▶ _REQUIRED ACTION 1_:
According to the filmmaking interview, in what month and year did the work on Halston's story start?
▶ _REQUIRED ACTION 2_:
Using the filmmaking interview, explain in one to three sentences why the speaker put together a board with a cast of characters to interview.

▶ _STUDY TEXT_:
● ● ● ● ●
People can sense if you have an agenda.
Yeah, and if they don’t find out during the interview, they’ll find out later. It will come back to haunt you.
You’ve also worked on films where you had to spend long periods of time basically just following someone around, often through crazy environments. That’s a situation where you have to kind of learn to disappear and just make people forget you are there, even if you’re holding a giant camera. That’s a different skill.
Again, it has a lot to do with your personality. I can disappear in a room very quickly. As a cinematographer or as a director, it is very important how you move around people and that you are aware of not being in the way, ever. You learn how to never call attention to yourself. I’ve worked with cinematographers before and had to say things like, “No, you can’t go and put your camera in someone’s face like that.”
Working with a subject like Valentino, you’re basically just following him all over the world. The narrative is writing itself in front of you. With Halston, who died in 1990, you are sifting through archival materials and trying to piece together the story of this person’s life. What does that process look like? And how long did it take?
We started in April of 2017, and began with intensive research. We were reading everything that was available, creating a sort of database of Halston’s life and major life events. I was kind of rating them, like this was a three-star turning point in his life or this is more like a one-star moment and not something I want to go into. I had his life mapped out on a big board and then on another board I had a cast of characters I wanted to interview who were hopefully going to give me access to his different life events.
● ● ● ● ●
▶ _DATASET_:
Relaxed structures from a DFT study of O on C's site in B4C (Cm)

They can include metastable forms and reference structures, such as a clean host or a free molecule. Learned potentials proposed many of the starting structures, and made any amorphous part.

A periodic cell (B96C23O, charge +2), relaxed in r2SCAN:
120
Lattice="-4.8622 0 8.8409 -8.7521 -5.594 -0.0004 8.7521 -5.594 0.0004" pbc="T T T"
B -4.371 -2.801 0.005
B -0.003 -0.014 0.003
B 0.866 -9.762 0.537
B -3.504 -6.964 0.512
B 0.872 -7.041 0.527
B 5.25 -6.955 0.52
B -3.505 -4.242 0.519
B 0.874 -4.17 0.523
B 5.252 -4.239 0.508
B 0.884 -1.457 0.515
B -1.993 -9.298 1.335
B -1.992 -7.495 1.331
B -6.36 -6.509 1.337
B 2.381 -6.507 1.344
B -6.37 -4.704 1.349
B 2.382 -4.708 1.336
B -1.994 -3.712 1.336
B -1.991 -1.914 1.335
B -0.579 -10.299 1.445
B -4.944 -7.49 1.422
B 3.806 -7.486 1.433
B -0.569 -6.508 1.434
B -0.568 -4.693 1.43
B -4.946 -3.71 1.436
B 3.801 -3.712 1.418
B -0.567 -0.938 1.429
B -3.432 -6.965 2.26
B 0.945 -7.028 2.273
B 5.321 -6.983 2.269
B -7.81 -4.187 2.291
B -3.43 -4.231 2.267
B 0.951 -4.187 2.27
B 5.314 -4.21 2.252
B 0.971 -1.46 2.256
B -2.564 -8.386 2.766
B -6.913 -5.614 2.792
B 1.826 -5.605 2.789
B -2.556 -2.812 2.78
B -4.354 -8.392 2.896
B -8.684 -5.665 2.859
B 0.031 -5.604 2.906
B -4.348 -2.808 2.908
C 1.07 -8.403 3.107
C -3.295 -5.601 3.091
C 5.498 -5.586 3.062
C 1.09 -2.813 3.095
B 4.12 -5.599 3.486
B -0.26 -2.865 3.539
B -0.27 -8.385 3.582
B -4.636 -5.599 3.574
C -1.632 -8.388 4.062
C -5.976 -5.6 4.083
C 2.805 -5.598 4.061
C -1.6 -2.803 4.065
C -5.07 -8.392 4.387
O -9.343 -5.816 4.364
B -2.428 -5.598 4.41
C -0.692 -5.594 4.392
B -6.799 -2.794 4.417
C -5.074 -2.807 4.391
B 1.956 -2.809 4.413
B 6.09 -5.567 4.456

Se -9.978 1.425 7.146
Se -4.313 1.493 7.079
Se -7.127 4.277 7.123
Se -9.911 7.091 7.08
Se -4.284 7.12 7.13
Se -1.433 9.971 7.133
Se -1.468 4.237 7.158
Se -7.167 9.935 7.158
Zn -2.957 0.009 8.474
Zn -2.883 5.665 8.547
Zn -11.394 8.448 8.475
Zn -5.739 8.52 8.547
Zn -8.535 0.013 8.562
Zn -5.719 2.847 8.557
Zn -11.39 2.868 8.562
Zn -8.556 5.684 8.557
Se -1.683 1.616 9.788
Se -9.788 9.722 9.79
Se -1.386 7.031 9.907
Se -4.373 10.017 9.907
Se -7.14 1.444 9.995
Se -9.96 4.263 9.995
Se -4.297 4.26 9.959
Se -7.144 7.106 9.959
Zn -2.465 8.938 11.006
Sb -0.545 10.86 11.065

Si in place of one Zn atom (Mg4Se32SiZn27, charge +2), loosely relaxed in r2SCAN:
64
Lattice="0 11.4021 0 -11.4021 0 0 0 0 11.4021" pbc="T T T"
Se -4.3 1.417 1.42
Se -9.981 7.146 1.415
Se -1.464 9.925 1.439
Se -7.155 9.987 1.42
Se -10.025 1.542 1.538
Se -7.16 4.242 1.451
Se -1.346 4.192 1.503
Se -4.229 7.138 1.46
Zn -5.718 2.844 2.835
Si -0.013 2.845 2.844
Zn -8.527 5.741 2.767
Zn -5.719 8.535 2.837
Zn -0.024 8.543 2.839
Zn -2.893 11.353 2.763
Zn -2.897 5.735 2.936
Zn -8.523 11.35 2.931
Se -10.026 4.15 4.145
Se -7.162 1.462 4.232
Se -1.349 1.507 4.186
Se -1.463 7.173 4.243
Se -4.237 9.946 4.222
Se -4.306 4.266 4.267
Se -7.155 7.106 4.266
Se -9.986 9.948 4.271
Zn -8.526 2.761 5.747
Zn -2.895 2.928 5.739
Zn -5.73 5.701 5.709
Mg -0.043 5.711 5.704
Zn -8.55 8.531 5.72
Zn -2.881 8.544 5.709
Zn -11.334 11.354 5.737
Mg -5.696 11.395 5.696
Se -9.988 1.418 7.141
Se -4.231 1.461 7.143
Se -7.153 4.265 7.107
Se -9.956 7.142 7.142
Se -4.294 7.115 7.119
Se -7.164 9.941 7.145
Se -1.434 9.982 7.104
Se -1.461 4.247 7.164
Zn -5.717 2.84 8.548
Zn -0.026 2.843 8.545
Zn -8.549 5.716 8.533
Zn -2.88 5.696 8.55
Zn -5.723 8.54 8.537
Zn -0.013 8.53 8.547
Zn -2.877 11.375 8.545
Zn -8.548 11.371 8.552
Se -1.467 1.445 9.92
Se -9.983 4.273 9.944
Se -7.165 7.152 9.934
Se -9.956 9.944 9.94
Se -7.157 1.421 9.987
Se -4.234 4.222 9.951
Se -1.434 7.095 9.987
Se -4.296 9.963 9.968
Zn -2.893 2.758 11.361
Zn -8.527 2.924 11.355
Zn -11.329 5.731 11.363
Mg -5.695 5.704 11.386
Zn -2.873 8.535 11.383
Zn -8.548 8.553 11.372
Zn -5.723 11.381 11.386
Mg -0.042 11.384 11.377

Si in place of one Zn atom (Mg4Se32SiZn27), relaxed in r2SCAN:
64
Lattice="0 11.4021 0 -11.4021 0 0 0 0 11.4021" pbc="T T T"
Mg -0.009 0.018 0.005
Mg -5.692 5.711 0.003
Zn -2.837 8.545 0.015
Zn -8.573 8.554 0.027
Zn -5.718 11.4 0.004
Se -4.301 1.431 1.425
Se -1.44 4.301 1.435
Se -7.133 9.985 1.44
Se -9.893 1.48 1.505
Se -7.151 4.272 1.466
Se -9.95 7.107 1.453
Se -4.229 7.16 1.475
Se -1.44 9.912 1.476
Si -0.854 1.98 1.972
Zn -5.737 2.842 2.843
Zn -2.873 5.731 2.927
Zn -11.395 8.512 2.854
Zn -5.723 8.53 2.86
Zn -8.515 11.38 2.931
Zn -2.877 11.367 2.857
Zn -8.591 5.632 2.952
Se -10.016 4.152 4.156
Se -7.151 1.473 4.277
Se -1.405 1.451 4.288
Se -4.303 4.282 4.281
Se -7.129 7.124 4.291
Se -1.437 7.154 4.275
Se -4.246 9.916 4.251
Se -9.968 9.953 4.288
Zn -8.6 2.949 5.647
Mg -11.301 5.657 5.647
Mg -5.688 0.003 5.705
Zn -2.865 2.925 5.727
Zn -5.706 5.726 5.731
Zn -8.525 8.549 5.733
Zn -2.828 8.548 5.72
Zn -11.333 11.392 5.73
Se -9.945 1.448 7.119
Se -4.232 1.48 7.148
Se -7.136 4.297 7.127
Se -1.43 4.28 7.144
Se -4.266 7.149 7.143
Se -1.405 9.992 7.122
Se -9.932 7.162 7.167
Se -7.147 9.962 7.182
Zn -2.842 0.015 8.529
Zn -5.728 2.858 8.53
Zn 0 2.853 8.515
Zn -2.827 5.714 8.541
Zn -8.561 0.012 8.564
Zn -8.535 5.725 8.569
Zn -11.389 8.548 8.554
Zn -5.691 8.573 8.58
Se -1.457 1.48 9.902
Se -4.256 4.259 9.907
Se -7.129 1.435 9.983
Se -9.975 4.278 9.97
Se -1.415 7.128 9.984
Se -7.156 7.187 9.965
Se -9.948 9.951 9.953
Se -4.249 9.997 9.988
Zn -8.524 2.901 11.401
Zn -2.894 2.857 11.359
Zn -11.355 5.725 11.4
● ● ● ● ●
▶ _ANSWER AREA 1_:
April of 2017.

▶ _ANSWER AREA 2_:
The speaker hoped that these people would give access to the different events in Halston's life. Those events were already mapped out on another big board.